North America and Pelican Nebulae area
R=Sulfur, G=Hydrogen and B=Oxygen. Note, the "noise" in background is not a noise but countless stars!
A cropped closeup to show the resolution. After countless tweaks, stars are now pinpoints from edge to edge, this lens is very sharp full open at f1.8 but focusing is more than difficult... the critrical focus zone is about 7 microns, 7/1000mm!
Canon EF 200mm f1.8 is a monster lens (fastest tele lens in the world). Total exposure time for all channels is just 4h 30min for this relative deep narrow band image, shot under a heavy light pollution.

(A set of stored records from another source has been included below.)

Simulation summary

r2SCAN+rVV10 gives rhombohedral Mn4P2S (R-3m) a volume of 16.5 Å³ per atom.
r²SCAN gives tetragonal Fe2CoP (I-4) a volume of 11.2 Å³ per atom.
r²SCAN gives NaPb2PdF11 (P1) a volume of 14.8 Å³ per atom.
r²SCAN predicts that Cu3Co2ScO8 (R-3m) has a volume of 10.4 Å³ per atom.
r²SCAN gives triclinic Hg3SO4 (P1) (spin-restricted) a volume of 19.2 Å³ per atom.
r²SCAN predicts that cubic K2LiFeH6 (Fm-3m) has a volume of 11.4 Å³ per atom.
r²SCAN gives hexagonal Zr5OsSb3 (P6_3/mcm) a volume of 21.5 Å³ per atom.
r²SCAN gives monoclinic Rb3KAs2O5 (Cm) a volume of 20.9 Å³ per atom.
r²SCAN predicts that tetragonal CeCoGa5 (P4/mmm) has a volume of 17.6 Å³ per atom.
r²SCAN gives LiCoFeO4 (Cm) a volume of 9.4 Å³ per atom.
r2SCAN+rVV10 predicts that trigonal Ra2SnCl6 (P31m) has a volume of 29.2 Å³ per atom.
r²SCAN gives hexagonal Hf3Mo2Si3 (P6_3/mcm) a volume of 16.5 Å³ per atom.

First-principles data

crystal & space group & method & remark & result \\
\hline
MoNiPdPt & P4mm & r2SCAN & - & elastic tensor component C$_{11}$ 399 GPa; elastic tensor component C$_{12}$ 130 GPa; elastic tensor component C$_{13}$ 194 GPa; elastic tensor component C$_{33}$ 301 GPa; elastic tensor component C$_{44}$ 118 GPa; elastic tensor component C$_{66}$ 62.7 GPa \\
ScVP & Pnma & r2SCAN & - & elastic tensor component C$_{11}$ 268 GPa; elastic tensor component C$_{12}$ 95.9 GPa; elastic tensor component C$_{13}$ 65.4 GPa; elastic tensor component C$_{22}$ 212 GPa; elastic tensor component C$_{23}$ 75.1 GPa; elastic tensor component C$_{33}$ 286 GPa \\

As can be seen from the image, North America and Pelican Nebulae are actually a single emission area, divided visually to two parts by a dark nebula at front.
I have shot a narrower wide field shot from lower part of this formation, earlier in this Autumn, with a Tokina AT-X 300mm f2.8 camera lens, it can be seen HERE. Area is from just bellow the North America Nebula.

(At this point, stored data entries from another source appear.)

Calculated properties

Q: What does r2SCAN+rVV10 give for a surface Ni atom (bonded to H, 6 Al and 4 Ni, and to Si of the adsorbate; level with the adsorbate-free surface's top heavy atom; one of 2 alike) beside intact adsorbed SiH3(NEt2) on pristine NiAl (110) facet (coverage 1.08 per nm²)?
A: The internuclear distance of the nickel-hydrogen bond is 1.53 Å, the shortest Ni–Al bond is 2.50 Å, the d_max(Ni–Al) is 2.63 Å, the shortest Ni–Ni bond length is 2.84 Å, the largest bonded Ni–Ni distance is 2.92 Å and the surface–adsorbate Ni–Si bond length is 2.26 Å.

| Compound | Space group | System | Functional | Computed energy gap [eV] | expt. |
|---|---|---|---|---|---|
| zircon-type lutetium arsenate | - | on the lattice of LuVO4 | r²SCAN | 4.39 | - |
| Ga3P2As | I-4m2 | - | HSE06@PBE | 2.12 | - |
| Li2AgIn | F-43m, no. 216 | - | revTPSS | 0.00 | - |
| 2H-germanium | - | - | HSE06 | 0.31 | - |
| boron subarsenide (B6As) | R-3m, no. 166 | - | HSE06 | 3.44 | band gap 3.47 eV |
| wurtzite boron phosphide | - | +3% uniaxial strain along [0001], other dimensions held | GFN1-xTB (tight binding) | 2.05 | unstrained BP (F-43m): band gap 2.0 eV (298 K) |
| cubic BAs | F-43m | at 10 GPa | GW (G0W0@PBE) | 1.72 | BAs (zincblende, F-43m) at ambient pressure: band gap 1.82 eV |
| indium phosphide (InP) | - | -2% biaxial strain in the (110) plane | GLLB-SC | 1.47 | unstrained InP (zincblende, F-43m): band gap 1.34 eV (300 K, direct) |
| Cs2TeI6 | Fm-3m | +2.4% biaxial strain in the (001) plane, other dimensions held | PBEsol | 1.23 | unstrained Cs2TeI6 (Fm-3m): optical gap 1.5 eV (powder, 300 K, UV-visible absorption onset) |
| YScN2 | P-4m2, no. 115 | - | PBEsol | 1.73 | - |
| GaBAs2 | P-4m2, no. 115 | +1.2% biaxial strain in the (001) plane | r²SCAN | 0.89 | - |
| rutile hafnium oxide | - | - | GW (G0W0@PBE) | 5.53 | HfO2 (phase not stated): band gap 5.9 eV |
| BPSe4 | I-4, no. 82 | - | LDA | 0.78 | - |
| TaCoCuAl | P4mm, no. 99 | - | PW91 | 0.00 | - |
| cadmium metaphosphate (CdP2O6) | P-31m, no. 162 | on the lattice of CdAs2O6 | PBEsol | 2.41 | - |
| NbMo2B6 | R-3m, no. 166 | - | PBE | 0.00 | - |
| lithium zinc phosphide (LiZnP) | F-43m, no. 216 | at 12 GPa | PBEsol | 0.91 | LiZnP (F-43m) at ambient pressure: band gap 2.04 eV (direct) |
| 2H-silicon carbide | - | +3% biaxial strain in the (0001) plane, other dimensions held | GW (G0W0@PBE) | 3.27 | unstrained SiC (2H, P63mc): band gap 3.2 eV |
| lithium fluoride (LiF) | - | +1% biaxial strain in the (111) plane, other dimensions held | GW (G0W0@PBE) | 13.31 | unstrained LiF (rock-salt, Fm-3m): band gap 14.0 eV (approximate) |
| alpha-tin | Fd-3m, no. 227 | -2.4% uniaxial strain along [110], other dimensions held | PBEsol | 0.00 | unstrained Sn (α, Fd-3m): band gap 0.0 eV (300 K) |
| Ta3WC2 | P3m1, no. 156 | - | PBE | 0.00 | - |
| ordered CdS0.5Te0.5 | P-4m2, no. 115 | +0.75% biaxial strain in the (001) plane | PBE | 0.43 | - |
| wurtzite aluminum phosphide | P63mc, no. 186 | - | optB88-vdW | 2.10 | AlP (phase not stated): band gap 2.45 eV (approximate) |
| NaCl-type calcium selenide | - | - | GW (G0W0@PBEsol) | 3.52 | band gap 3.85 eV |
| c-boron nitride | - | +3% biaxial strain in the (001) plane, other dimensions held | GFN1-xTB (tight binding) | 8.71 | unstrained BN (cubic (c-BN), F-43m): band gap 6.35 eV |
| antifluorite sodium sulfide | Fm-3m, no. 225 | at 6 GPa | HSE06 | 4.13 | - |
| luzonite-type In0.25Ga0.75P | - | - | PBE0@PBE | 2.68 | - |
| elpasolite K2NaScF6 | Fm-3m | - | r²SCAN | 7.87 | - |
| NaNCO | R3m | +1.5% biaxial strain in the (0001) plane | PBEsol | 4.37 | - |
| α-MgH2 | P42/mnm | +2.25% shear strain between [001] and [100] | AM05 | 3.38 | - |
| B3 beryllium telluride | - | +0.8% biaxial strain in the (001) plane | PW91+SOC | 1.61 | unstrained BeTe (F-43m): band gap 2.8 eV |
| GeC7 | P-43m, no. 215 | - | GFN1-xTB (tight binding) | 4.48 | - |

R=Hydrogen + Sulfur, G=Oxygen and B=Oxygen + Hydrogen.
This palette is very close to a visual spectrum.
An animated image, with and without stars
Technical details:
Processing work flow:
Image acquisition, MaxiDL v5.07.
Stacked and calibrated in CCDStack2.
Deconvolution with a CCDStack2 Positive Constraint, 33 iterations, added at 50% weight
Levels, curves and color combine in PS CS3.

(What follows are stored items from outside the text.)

Formula  Symmetry  Case  Method  Ionization potential (IP) [eV]
S7 Se1 Zr4  No. 8  freestanding sheet, layer count 1  r2SCAN  6.61
Y2NiZnO6  R-3  (11-20) surface, 8.1 Å film  vdW-DF2  6.63
Al2 As1 Ga1 P2(010)  No. 44  d_slab = 3.9 Å  rev-vdW-DF2  5.88
Br3 Rb2 Tl1(001)  No. 71  d_slab = 14.3 Å  TASK  5.25
Cs2PdS2  Cmc21  (110) surface, 10.6 Å film  r2SCAN  2.13
Cd1 Cl1 O2 Sb1(010)  No. 11  d_slab = 8.0 Å  r2SCAN  6.19
BaSrSi  F-43m  (110) surface, 5.5 Å film  PBEsol  2.52
YFBr2  -  I substituting for Br in a sheet, 1 in 18  r2SCAN  7.40
N1 Nb1(110)  No. 109  d_slab = 7.1 Å  HSE06  2.87
Ge1 O8 Sr1 V2(100)  No. 12  d_slab = 8.4 Å  HSEsol  7.44
C3 Ge1 Si4(110)  No. 26  d_slab = 8.6 Å  PBEsol  5.26
Cs1 In1 P2 Zn1(010)  No. 12  d_slab = 8.3 Å  BEEF-vdW  3.92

Optics, Canon EF 200mm camera lens at f1.8
Camera, QHY9
Guiding, Meade LX200 GPS 12" and a Lodestar guider
Image Scale, ~5 arcseconds/pixel
H-alpha 15x600s, Binned 1x1
O-III 6x600s, Binned 1x1
S-II 6x600s, Binned 1x1
Ps.
There is a tiny nebula in lower Right crner, near the "Pelican's head", if somebody knows, what it is, please leave a comment here.
It emits strongest at H-a but there are O-III and S-II bands visible too.
Update.
A friendly Blog follower just posted a comment about this nebula.
It's an emission nebula designated as a GN 20.43.9, thank you.